Instructions for the task: Every line containing "Pnma" should be copied out. Go through the entries and find them.

(Records drawn from a dataset)
▽

Simulation summary

Q: What does PW91 give for the Mo-Ag compound MoAg [Cmmm]?
A: The enthalpy of formation is 0.50 eV/atom.

Q: What does GGA-PBE give for Ta2InC (tantalum indium carbide) [P6_3/mmc]?
A: The enthalpy of formation is -0.41 eV/atom.

Task: estimate the optB88-vdW result for ordered Ba0.5Ca0.5HfO3 [P4mm] (P4mm order with 67% unlike pairs) (remark: doubtful: it includes the strain energy of another functional's geometry).
Answer: enthalpy of formation -3.67 eV/atom

Q: What does GGA-PBE give for Fe4O5 (iron oxide) [Cmcm] (remark: not the ground state)?
A: The enthalpy of formation is -1.01 eV/atom.

Task: estimate the GGA-PBEsol result for GeBiSbTe4 [I-4m2].
Answer: enthalpy of formation -0.02 eV/atom

Task: estimate the PET-OMAD-S (machine-learned potential) result for ordered Sc2Se1.5Te1.5 [Pm].
Answer: enthalpy of formation -1.39 eV/atom

Task: estimate the GGA-PBE result for Ag2TaNbO6 [C2].
Answer: enthalpy of formation -1.96 eV/atom

Q: What does PET-OMAD-S (machine-learned potential) give for the Ti-Mo-Al compound TiMoAl4 [Amm2]?
A: The enthalpy of formation is -0.30 eV/atom.

Task: estimate the r²SCAN result for the Nb-Re compound NbRe3 [Cmmm].
Answer: enthalpy of formation 0.05 eV/atom

Task: estimate the BLYP result for Mg5HgO6 (magnesium mercury oxide) [Cmmm] (remark: doubtful: it includes the strain energy of another functional's geometry).
Answer: enthalpy of formation -2.39 eV/atom

Q: What does PET-OMat-S (machine-learned potential) give for ordered SnS0.2Te0.8 [I4/mmm]?
A: The enthalpy of formation is -0.29 eV/atom.

In experiments on LaCrO3 (Pnma), the formation enthalpy is -1536 kJ/mol (298.15 K, from solid-state cell emf measured at 875-1175 K).
Task: estimate the AM05 result for LaCrO3 [Pnma] (remark: not the ground state; doubtful: it includes the strain energy of another functional's geometry).
Answer: enthalpy of formation -2.81 eV/atom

△

Task response:
In experiments on LaCrO3 (Pnma), the formation enthalpy is -1536 kJ/mol (298.15 K, from solid-state cell emf measured at 875-1175 K).
Task: estimate the AM05 result for LaCrO3 [Pnma] (remark: not the ground state; doubtful: it includes the strain energy of another functional's geometry).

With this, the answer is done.